Hello guys so I needed help with a problem which is:
Let $S$ be the solid with flat base, whose base is the region in the $xy$-plane defined by the curves $y=e^x$, $y=−2$, $x=1$ and $x=3$, and whose cross-sections perpendicular to the $x$-axis are equilateral triangles with bases that sit in the $xy$- plane.
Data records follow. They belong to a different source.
Relaxed structures: NbS2

Shear strain was applied to NbS2 between [11-20] and [1-100]. The strain is the decrease of the right angle between them, in hundredths of a radian. Only the atoms relaxed in the strained cells.

NbS2 (R3m), relaxed in r2SCAN+D3(BJ)-ATM+SOC (our DFT code):
{"group": "R3m", "cell": {"a": 3.337, "c": 18.361}, "sites": [["Nb", "3a", 0, 0, 0.0001], ["S", "3a", 0, 0, 0.582], ["S", "3a", 0, 0, 0.7511]]}

NbS2 (R3m), +0.75% shear strain between [11-20] and [1-100], relaxed in r2SCAN+D3(BJ) (our DFT code):
3
Lattice="-1.655 2.879 0 -3.3316 -0.0125 -0.0006 1.6612 -0.9561 6.0607" pbc="T T T"
Nb -0.003 0 0.001
S -3.323 1.911 1.551
S -1.662 0.955 4.505

NbS2 (R3m), +0.75% shear strain between [11-20] and [1-100], relaxed in rVV10 (our DFT code):
3
Lattice="-1.6754 2.9147 0 -3.3728 -0.0126 -0.0006 1.6817 -0.968 6.0934" pbc="T T T"
Nb -0.002 0 0.002
S -3.365 1.935 1.573
S -1.682 0.967 4.515

NbS2 (R3m), +0.75% shear strain between [11-20] and [1-100], relaxed in vdW-DF3-opt2 (Quantum ESPRESSO):
3
Lattice="-1.6499 2.8703 0 -3.3215 -0.0124 -0.0006 1.6561 -0.9532 5.9984" pbc="T T T"
Nb -0.002 0 0.002
S -3.314 1.905 1.565
S -1.657 0.952 4.428

NbS2 (R3m), +0.75% shear strain between [11-20] and [1-100], relaxed in HSE06+D3(BJ) (our DFT code):
3
Lattice="-1.6283 2.8326 0 -3.2779 -0.0123 -0.0006 1.6344 -0.9407 5.8329" pbc="T T T"
Nb -0.002 0 0.002
S -3.27 1.88 1.546
S -1.635 0.94 4.282

NbS2 (R3m), +0.75% shear strain between [11-20] and [1-100], relaxed in optB88-vdW (CP2K):
3
Lattice="-1.668 2.9018 0 -3.3579 -0.0126 -0.0006 1.6743 -0.9637 6.1049" pbc="T T T"
Nb -0.003 0 0.002
S -3.35 1.926 1.575
S -1.675 0.963 4.525

NbS2 (R3m), +1.5% shear strain between [11-20] and [1-100], relaxed in r2SCAN+D3(BJ) (our DFT code):
3
Lattice="-1.6441 2.8728 0 -3.3316 -0.0249 -0.0006 1.6575 -0.9499 6.0607" pbc="T T T"
Nb -0.005 0 0.001
S -3.315 1.898 1.551
S -1.657 0.949 4.505

NbS2 (R3m), +1.5% shear strain between [11-20] and [1-100], relaxed in rVV10 (our DFT code):
3
Lattice="-1.6645 2.9084 0 -3.3728 -0.0252 -0.0006 1.678 -0.9617 6.0934" pbc="T T T"
Nb -0.005 0 0.002
S -3.356 1.922 1.573
S -1.677 0.961 4.515

NbS2 (R3m), +1.5% shear strain between [11-20] and [1-100], relaxed in vdW-DF3-opt2 (Quantum ESPRESSO):
3
Lattice="-1.6392 2.8641 0 -3.3215 -0.0249 -0.0006 1.6525 -0.947 5.9984" pbc="T T T"
Nb -0.005 0 0.002
S -3.305 1.893 1.565
S -1.652 0.946 4.428

NbS2 (R3m), +1.5% shear strain between [11-20] and [1-100], relaxed in HSE06+D3(BJ) (our DFT code):
3
Lattice="-1.6176 2.8265 0 -3.2779 -0.0245 -0.0006 1.6308 -0.9346 5.8329" pbc="T T T"
Nb -0.004 0 0.002
S -3.262 1.868 1.546
S -1.63 0.934 4.282

NbS2 (R3m), +1.5% shear strain between [11-20] and [1-100], relaxed in optB88-vdW (CP2K):
3
Lattice="-1.6571 2.8955 0 -3.3579 -0.0251 -0.0006 1.6706 -0.9574 6.1049" pbc="T T T"
Nb -0.005 0 0.002
S -3.341 1.913 1.575
S -1.669 0.956 4.525

NbS2 (R3m), +2.25% shear strain between [11-20] and [1-100], relaxed in r2SCAN+D3(BJ) (our DFT code):
3
Lattice="-1.6333 2.8666 0 -3.3316 -0.0374 -0.0006 1.6539 -0.9437 6.0607" pbc="T T T"
Nb -0.008 0 0.001
S -3.307 1.886 1.551
S -1.652 0.942 4.505

NbS2 (R3m), +2.25% shear strain between [11-20] and [1-100], relaxed in rVV10 (our DFT code):
3
Lattice="-1.6535 2.902 0 -3.3728 -0.0379 -0.0006 1.6744 -0.9553 6.0934" pbc="T T T"
Nb -0.007 0 0.002
S -3.348 1.909 1.573
S -1.672 0.954 4.515

NbS2 (R3m), +2.25% shear strain between [11-20] and [1-100], relaxed in LDA (GPAW):
3
Lattice="-1.6048 2.8164 0 -3.2734 -0.0368 -0.0006 1.625 -0.9271 5.8231" pbc="T T T"
Nb -0.007 0 0.003
S -3.249 1.853 1.546
S -1.623 0.926 4.271

NbS2 (R3m), +2.25% shear strain between [11-20] and [1-100], relaxed in vdW-DF3-opt2 (Quantum ESPRESSO):
3
Lattice="-1.6284 2.8579 0 -3.3215 -0.0373 -0.0006 1.6489 -0.9408 5.9984" pbc="T T T"
Nb -0.007 0 0.002
S -3.297 1.88 1.565
S -1.647 0.94 4.428

NbS2 (R3m), +2.25% shear strain between [11-20] and [1-100], relaxed in r2SCAN+D3(BJ)-ATM+SOC (our DFT code):
3
Lattice="-1.636 2.8713 0 -3.3372 -0.0375 -0.0006 1.6567 -0.9452 6.1203" pbc="T T T"
Nb -0.008 0 0.001
S -3.312 1.889 1.551
S -1.654 0.944 4.565

NbS2 (R3m), +2.25% shear strain between [11-20] and [1-100], relaxed in HSE06+D3(BJ) (our DFT code):
3
Lattice="-1.607 2.8203 0 -3.2779 -0.0368 -0.0006 1.6273 -0.9284 5.8329" pbc="T T T"
Nb -0.007 0 0.002
S -3.254 1.855 1.546
S -1.625 0.927 4.282

NbS2 (R3m), +2.25% shear strain between [11-20] and [1-100], relaxed in optB88-vdW (CP2K):
3
Lattice="-1.6462 2.8892 0 -3.3579 -0.0377 -0.0006 1.667 -0.9511 6.1049" pbc="T T T"
Nb -0.008 0 0.002
S -3.333 1.901 1.575
S -1.664 0.95 4.525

Find the area $A(x)$ of the cross-section of $S$ given by the equilateral triangle that stands perpendicular to the $x$-axis, at coordinate $x$
The main problem I am having with this question is setting up the integral, I have not dealt with equilateral triangle and cross sections before so I am having a little trouble. Any help would be appreciated. Thanks in advance.
Best Answer
The problem merely seems to ask for the cross-sectional area $A(x)$. Note that, for an equilateral triangle of side $s$, the area is $\sqrt{3} s^2/4$. In this case, $s = e^x+2$, so that
$$A(x) = \frac{\sqrt{3}}{4} (e^x+2)^2$$
The volume calculation is simply an integral of $A(x)$ over $x \in [1,3]$, or
$$V = \frac{\sqrt{3}}{4} \int_1^3 dx\, (e^x+2)^2$$
which I imagine you can handle.